From: Peter Zijlstra <peterz@infradead.org>
To: Mathieu Desnoyers <mathieu.desnoyers@polymtl.ca>
Cc: "Paul E. McKenney" <paulmck@linux.vnet.ibm.com>,
Steven Rostedt <rostedt@goodmis.org>,
Oleg Nesterov <oleg@redhat.com>,
linux-kernel@vger.kernel.org, Ingo Molnar <mingo@elte.hu>,
akpm@linux-foundation.org, josh@joshtriplett.org,
tglx@linutronix.de, Valdis.Kletnieks@vt.edu, dhowells@redhat.com,
laijs@cn.fujitsu.com, dipankar@in.ibm.com,
"David S. Miller" <davem@davemloft.net>
Subject: Re: [RFC PATCH] introduce sys_membarrier(): process-wide memory barrier (v3a)
Date: Mon, 11 Jan 2010 18:50:40 +0100 [thread overview]
Message-ID: <1263232240.4244.70.camel@laptop> (raw)

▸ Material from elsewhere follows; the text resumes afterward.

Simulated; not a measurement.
{"formula": "CaVO3", "space_group": "P-1", "property": "surface energy and band edges", "of": {"face": "(1 1 0)", "termination": "O, with O at 0.26 Å and Ca at 0.38 Å beneath it as cut"}, "method": {"name": "r²SCAN+U (U = 1 eV on V) on a slab, with HSE06 for the band edges that are marked so", "program": "dft", "known_error": "Magnets with a gap are untested, and on ten faces of other crystals ionisation energies were on average 0.8 eV too low in r²SCAN and 0.4 eV off in HSE06, and up to 1.7 and 1.1 too low. No slab in those tests had a U."}, "notes": ["The slab was started in the crystal's magnetic order, and no other was tried at the face.", "The moments are sizes, for each element's outermost atoms, however deep those lie. Each is within a sphere whose radius is about 0.4 of its atom's shortest bond, so a change in that bond at the face changes the value by that alone.", "The cut breaks 6.5 Ca–O (2.28 Å) and 6.5 V–O (1.98 Å) bonds per nm², for the two new faces together.", "In the slab's middle, the orbitals that have a U started from the crystal's own filling. Near its faces they went on from a thinner slab's, which had started from that too. The free atoms were slightly shaken. The outer ions' other fillings weren't searched, and one may lie lower.", "The slab is bare and stoichiometric. A learned potential (PET-OMat) chose its cut and starting positions, from which r²SCAN+U relaxed it, with its middle held. A reconstruction may have been missed.", "The remaining notes are on the crystal's structure and ground state.", "r²SCAN+U can choose the wrong magnetic order, or give one to a crystal that really has none.", "A U can give moments to a compound with one d electron that really has none, as it does the metal SrVO₃, and VO₂, whose ions really pair."], "caution": "Some of these results are doubtful; see the notes after them.", "values": {"surface_energy_J_per_m2": 0.71, "ionisation_energy_eV": 4.05, "electron_affinity_eV": 2.74, "ionisation_energy_hse06_eV": 5.09, "electron_affinity_hse06_eV": 2.21, "gap_at_face_eV": 1.31, "tensile_surface_stress_averaged_over_directions_N_per_m": 1.5, "outer_atoms_move_out_from_slab_middle_A": {"O": 0.07}, "moment_within_spheres_of_topmost_atoms_μB": {"V": 0.73}, "their_moment_within_spheres_in_the_crystal_μB": {"V": 0.78}}, "structure": {"cell": {"a": 5.181, "b": 5.254, "c": 5.745, "alpha": 62.97, "beta": 65.97, "gamma": 61.8}, "sites": [["Ca", "2i", 0.1436, 0.1322, 0.0939], ["V", "2i", 0.3544, 0.3322, 0.4599], ["O", "2i", 0.0826, 0.4678, 0.2763], ["O", "2i", 0.3088, 0.9367, 0.7155], ["O", "2i", 0.4925, 0.6859, 0.274]], "relaxed_in": "r²SCAN+U (U = 1 eV on V)", "starting_structure": "a calculated one from the Alexandria database", "slab": {"atoms": 50, "thickness_A": 19.4, "surface_cell": {"a": 5.36, "b": 5.74, "gamma": 87.0}}}, "ground_state": {"method": "r²SCAN+U", "program": "dft", "energy_above_hull_meV_per_atom": 65, "magnetic_order": "ferromagnetic", "kind_of_order_is_decided_in_this_method": false}, "notes_on_the_results": {"notes": ["In HSE06 the crystal and the slab may have their open shells in different states, so its band edges are less sure.", "The remaining notes are on the crystal's structure and ground state.", "The crystal lies 65 meV per atom above another structure of this formula, one from the Materials Project in space group P2_1/c.", "The magnetic order is undecided, since the lowest states are too close to rank with confidence.", "The gap depends on the order: in r²SCAN+U and on the same k-points, another state, with opposed spins and no net moment, has a gap that is 0.12 eV wider."]}, "run_times": {"this_property": ["The learned potential PET-OMat, first guess at the structure, which DFT may not use (10 atoms): 7 s on 4 vCPUs (AMD EPYC).", "The learned potential PET-OMat, screening and relaxations of candidate slabs, 3 runs (at most 96 atoms): from 65 s (1 face) to 7.5 min (14 faces) on 16 vCPUs, summing to 11 min.", "r²SCAN+U relaxation in a fixed cell, 11 runs (spin-polarised): from 17 s (10 atoms, 80 k-points, 6 steps) to 2.0 min (50 atoms, 12 k-points, cell with vacuum, 9 steps) on 16 vCPUs (AMD EPYC), summing to 11 min.", "r²SCAN+U single point, 3 runs (10 atoms, spin-polarised): from 12 s (80 k-points) to 15 s (112 k-points) on 4 vCPUs (AMD EPYC), summing to 41 s.", "r²SCAN+U single point, 12 runs (spin-polarised, cell with vacuum): from 17 s (30 atoms, 9 k-points) to 48 s (50 atoms, 16 k-points) on 16 vCPUs (AMD EPYC), summing to 6.0 min.", "r²SCAN+U single point with band energies, 4 runs (50 atoms, 16 k-points, bands at 38 k-points, spin-polarised, cell with vacuum): 2.2 to 3.0 min each on 16 vCPUs (AMD EPYC), summing to 9.9 min.", "r²SCAN+U single point with band energies (10 atoms, 4×4×4 k-mesh, bands at 1 k-point, spin-polarised): 12 s on 4 vCPUs (AMD EPYC).", "HSE06 single point with band energies (10 atoms, 4×4×4 k-mesh, bands at 3 k-points, spin-polarised): 39 s on 16 vCPUs (AMD EPYC).", "HSE06 single point, 4 runs (30 atoms, 9 k-points, spin-polarised, cell with vacuum): 11 to 18 min each on 16 vCPUs, summing to 57 min.", "Together these used 26 vCPU-hours.", "These runs were for 4 cuts of its faces together."]}}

In-Reply-To: <20100111042903.GC32213@Krystal>
On Sun, 2010-01-10 at 23:29 -0500, Mathieu Desnoyers wrote:
> Here is an implementation of a new system call, sys_membarrier(), which
> executes a memory barrier on all threads of the current process.
Please start a new thread for new versions, I really didn't find this
until I started reading in date order instead of thread order.

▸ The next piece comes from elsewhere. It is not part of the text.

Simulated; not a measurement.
{"formula": "SrCa5O6", "space_group": "C2/m", "property": "phonon spectrum", "method": {"name": "harmonic phonons by finite displacements in r²SCAN", "program": "The DFT code for the forces and phonopy 4.13 for the interpolation, with our own scripts for the force constants and sums", "known_error": "In our tests of r²SCAN on insulators without moments, the highest optical frequency at Γ, without any longitudinal shift, was typically 1.3% from the measured one (91 crystals) and the entropy at 298 K 1.2% (62), with nine in ten within about 6 and 4%, but one soft polar mode was 30% too low."}, "notes": ["The force constants are from frozen waves at 6 distinct wavevectors, on a superlattice that is at least 11 Å across.", "The LO–TO splitting is from Born charges and ε∞ found by perturbation theory with r²SCAN.", "The optical frequencies at Γ are without the shift of the longitudinal modes.", "The sums over the modes are given whether or not the crystal survives to each temperature, and leave out anharmonicity and thermal expansion.", "An instability between the calculated wavevectors could be missed, as could a weak one to a uniform strain.", "The Debye temperature is that of a Debye spectrum with the same mean frequency, and can lie far from the usual one, which rests on the sound waves.", "The dispersion's lines are in the reciprocal axes of the conventional cell, and run from Γ up to the wave that doubles the primitive cell. A point with * is interpolated, which is least sure for the lowest branches, and can make a real mode imaginary. At ζ = 0 the longitudinal modes have their shift for that direction.", "Wavevectors q are in the reciprocal axes of the conventional cell. After ≡ comes the shortest equivalent one.", "The remaining notes are on the crystal's structure and ground state.", "The gap in r²SCAN is typically 20 to 30% too narrow, by our tests."], "values": {"has_imaginary_modes": false, "highest_frequency_cm-1": 552, "optical_frequencies_at_gamma_cm-1": [153, 158, 161, 189, 189, 204, 217, 240, 242, 242, 248, 251, 252, 276, 281, 282, 285, 289, 293, 297, 307, 325, 330, 343, 349, 355, 359, 360, 398, 402, 412, 413, 479], "highest_longitudinal_frequency_at_gamma_cm-1": 552, "frequencies_at_zone_boundary_cm-1": {"q = (0, 0, 1/2)": [109, 109, 127, 127, 150, 185, 190, 202, 211, 222, 229, 244, 245, 247, 254, 260, 269, 271, 279, 286, 292, 294, 296, 304, 322, 325, 336, 348, 352, 360, 399, 406, 412, 412, 521, 533], "q = (1, 0, 0) ≡ (0, 1, 0)": [117, 122, 130, 147, 152, 162, 183, 189, 199, 200, 217, 222, 234, 241, 253, 261, 267, 277, 279, 285, 288, 288, 292, 307, 317, 325, 335, 352, 356, 356, 390, 405, 405, 472, 497, 530], "q = (1/2, 1/2, 0)": [119, 124, 139, 150, 153, 185, 186, 194, 199, 215, 223, 230, 233, 236, 260, 263, 271, 278, 283, 283, 288, 290, 292, 312, 312, 320, 322, 332, 352, 357, 412, 415, 428, 437, 492, 520], "q = (1/2, 1/2, 1/2)": [121, 129, 142, 156, 166, 167, 169, 187, 190, 195, 208, 213, 240, 248, 258, 259, 267, 272, 278, 279, 280, 283, 288, 292, 310, 322, 326, 340, 354, 356, 386, 432, 446, 473, 479, 505], "q = (1, 0, 1/2) ≡ (0, 1, 1/2)": [131, 136, 142, 165, 168, 176, 186, 190, 191, 192, 204, 226, 249, 255, 258, 265, 270, 272, 277, 279, 284, 285, 287, 288, 310, 317, 320, 337, 338, 357, 424, 428, 447, 463, 476, 483]}, "dispersion_cm-1": {"(ζ, 0, 0)": {"ζ = 0": [0, 0, 0, 154, 158, 161, 189, 190, 204, 217, 240, 242, 247, 251, 252, 270, 276, 281, 285, 289, 293, 297, 307, 325, 330, 335, 343, 355, 358, 359, 398, 402, 412, 413, 479, 551], "ζ = 1/2*": [115, 116, 143, 156, 158, 169, 190, 191, 192, 215, 220, 238, 241, 254, 257, 260, 270, 276, 277, 281, 284, 285, 298, 309, 313, 320, 322, 335, 357, 358, 404, 408, 428, 465, 468, 528], "ζ = 1": [117, 122, 130, 147, 152, 162, 183, 189, 199, 200, 217, 222, 234, 241, 253, 261, 267, 277, 279, 285, 288, 288, 292, 307, 317, 325, 335, 352, 356, 356, 390, 405, 405, 472, 497, 530]}, "(0, ζ, 0)": {"ζ = 0": [0, 0, 0, 153, 158, 161, 189, 189, 204, 217, 240, 242, 248, 251, 252, 262, 281, 282, 285, 289, 293, 297, 302, 325, 330, 343, 349, 355, 359, 360, 396, 402, 403, 412, 479, 552], "ζ = 1/2*": [70, 70, 114, 150, 160, 168, 171, 194, 203, 208, 223, 225, 243, 250, 250, 259, 273, 280, 283, 286, 288, 304, 306, 321, 326, 338, 345, 346, 352, 357, 371, 379, 440, 454, 474, 544], "ζ = 1": [117, 122, 130, 147, 152, 162, 183, 189, 199, 200, 217, 222, 234, 241, 253, 261, 267, 277, 279, 285, 288, 288, 292, 307, 317, 325, 335, 352, 356, 356, 390, 405, 405, 472, 497, 530]}, "(0, 0, ζ)": {"ζ = 0": [0, 0, 0, 154, 158, 162, 189, 189, 204, 217, 240, 242, 245, 249, 252, 276, 281, 282, 285, 289, 292, 293, 307, 325, 330, 331, 343, 355, 359, 359, 398, 402, 412, 413, 479, 551], "ζ = 1/4*": [65, 66, 109, 149, 149, 162, 185, 192, 199, 229, 231, 242, 248, 251, 252, 274, 276, 280, 285, 291, 295, 296, 299, 312, 322, 329, 341, 342, 356, 360, 398, 405, 412, 413, 498, 546], "ζ = 1/2": [109, 109, 127, 127, 150, 185, 190, 202, 211, 222, 229, 244, 245, 247, 254, 260, 269, 271, 279, 286, 292, 294, 296, 304, 322, 325, 336, 348, 352, 360, 399, 406, 412, 412, 521, 533]}}, "density_of_states": {"bin_width_cm-1": 40, "percent_of_modes": [0, 1, 3, 9, 13, 10, 17, 18, 13, 4, 5, 5, 3, 2]}, "mean_frequency_cm-1": 280, "mean_frequency_by_element_cm-1": {"Sr": 163, "Ca": 232, "O": 338}, "debye_temperature_of_the_mean_frequency_K": 536, "widest_gap_cm-1": 0, "zero_point_energy_meV_per_atom": 52.0, "vibrational_free_energy_meV_per_atom": {"50 K": 52, "100 K": 51, "200 K": 42, "298 K": 24, "600 K": -70, "1000 K": -252}, "vibrational_entropy_J_per_K_mol_atoms": {"50 K": 0.6, "100 K": 4.1, "200 K": 13.4, "298 K": 21.3, "600 K": 37.3, "1000 K": 49.7}, "isochoric_heat_capacity_J_per_K_mol_atoms": {"50 K": 2.0, "100 K": 8.8, "200 K": 17.8, "298 K": 21.2, "600 K": 23.9, "1000 K": 24.6}, "isochoric_specific_heat_at_298_K_J_per_g_K": 0.663, "mean_on_site_force_constant_N_per_m": {"Sr": 162, "Ca": 141, "O": 115}, "rms_displacement_along_one_axis_at_298_K_Å": {"Sr": 0.069, "Ca": 0.073, "O": 0.079}, "rms_displacement_along_one_axis_at_0_K_Å": {"Sr": 0.037, "Ca": 0.045, "O": 0.058}, "rms_displacement_by_axis_at_298_K_Å": {"Sr": {"a": 0.069, "b": 0.069, "c": 0.069}, "Ca": {"a": 0.073, "b": 0.073, "c": 0.072}, "O": {"a": 0.079, "b": 0.079, "c": 0.079}}}, "structure": {"cell": {"a": 5.954, "b": 10.314, "c": 5.949, "beta": 109.48}, "sites": [["Sr", "2a", 0, 0, 0], ["Ca", "2d", 0, 0.5, 0.5], ["Ca", "4g", 0, 0.3334, 0], ["Ca", "4h", 0, 0.1683, 0.5], ["O", "4i", 0.2582, 0, 0.7435], ["O", "8j", 0.2433, 0.3281, 0.7462]], "relaxed_in": "r²SCAN", "starting_structure": "a calculated one from the Alexandria database"}, "ground_state": {"method": "r²SCAN", "program": "dft", "energy_above_hull_meV_per_atom": 19, "magnetic_order": "none"}, "notes_on_the_results": {"notes": ["The zone's boundary is listed only where a wave doubles the cell. The softest mode there has 56% of its kinetic energy on Sr and 35% on Ca, and moves the atoms mostly along b. Sr moves furthest.", "The spectrum has no gap wider than 6 cm⁻¹."]}, "run_times": {"this_property": ["r²SCAN single point, 99 runs: from 12 s (12 atoms, 4×4×4 k-mesh) to 31 s (24 atoms, 32 k-points) on 4 vCPUs (AMD EPYC), summing to 39 min.", "r²SCAN DFPT permittivity and Born charges with their ground state (12 atoms, 60 k-points, further k-points of its own for the field's response): 12 s on 16 vCPUs (AMD EPYC).", "phonopy, phonon spectrum and thermal properties from given force constants (12 atoms): 18 s on 4 vCPUs (Intel Xeon).", "phonopy, phonon density of states from given force constants (12 atoms): 7 s on 4 vCPUs (Intel Xeon).", "phonopy, phonon dispersion from given force constants (12 atoms): 1 s on 4 vCPUs (Intel Xeon).", "Together these used 2.7 vCPU-hours."]}}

> Index: linux-2.6-lttng/arch/x86/include/asm/unistd_64.h
> ===================================================================
> --- linux-2.6-lttng.orig/arch/x86/include/asm/unistd_64.h 2010-01-10 19:21:31.000000000 -0500
> +++ linux-2.6-lttng/arch/x86/include/asm/unistd_64.h 2010-01-10 19:21:37.000000000 -0500
> @@ -661,6 +661,8 @@ __SYSCALL(__NR_pwritev, sys_pwritev)
> __SYSCALL(__NR_rt_tgsigqueueinfo, sys_rt_tgsigqueueinfo)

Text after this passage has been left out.